Topographic gradients have long been recognized as important determinants of forest structure and function, but how they will mediate forest response to climate change remains uncertain. In the complex terrain of the Appalachian Mountains, topography generates hillslope-scale microclimate conditions that are often decoupled from regional patterns. In this study, we integrate observations of forest structure and function by examining the covariance of forest canopy height, land surface temperature (LST), and evapotranspiration (ET) along topographic gradients in Shenandoah National Park.
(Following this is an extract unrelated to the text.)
tetragonal Th2Ir3PdGa4 [P-4m2, No. 115] by ML-r²SCAN => DOS(E_F) (with SOC) 0.604 per eV per atom
tetragonal Ba2Ni3CuAs4 [P-4m2, No. 115] by ML-r²SCAN => ω_p,min 2.33 eV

LST and ET measurements were acquired from ECOSTRESS during the 2018-2019 growing seasons (May 1st - September 30th), and forest canopy height was acquired from a combination of GEDI and airborne LiDAR collections. Relationships were examined between canopy height, LST, and ET and a suite of terrain, climate, and edaphic variables.
Results/Conclusions
Preliminary results from two watersheds Shenandoah National Park (38.8 km2 total), spanning an elevation gradient of ~700 meters, suggest that elevation is the dominant control on forest canopy height. Canopy height decreased with elevation (r2=0.29), but the strength of this relationship differed by aspect, with the strongest negative relationships observed on south and southwest-facing slopes. Spatial patterns in ET were evident, with generally higher ET at lower elevations and on convex slopes near hydrologic flowpaths. Temporal analyses of the ECOSTRESS Daily ET product were limited by lack of data – only one scene provided >75% coverage of Shenandoah during the 2018-2019 growing seasons. This suggests that, as with many remotely sensed data products, ECOSTRESS may be of limited utility for time series analyses in cloudy regions. Nighttime LST revealed patterns of both cold air drainage to valley bottoms and decreasing LST at higher elevations (>800 m), which may have important implications for ecosystem carbon balance in a warming climate. Future integration of ECOSTRESS and GEDI data with Landsat-derived vegetation indices and LST over a wider range of climatic conditions will provide further insights into the spatial and temporal dynamics of plant physiological response to hydroclimate variability in mountainous terrain.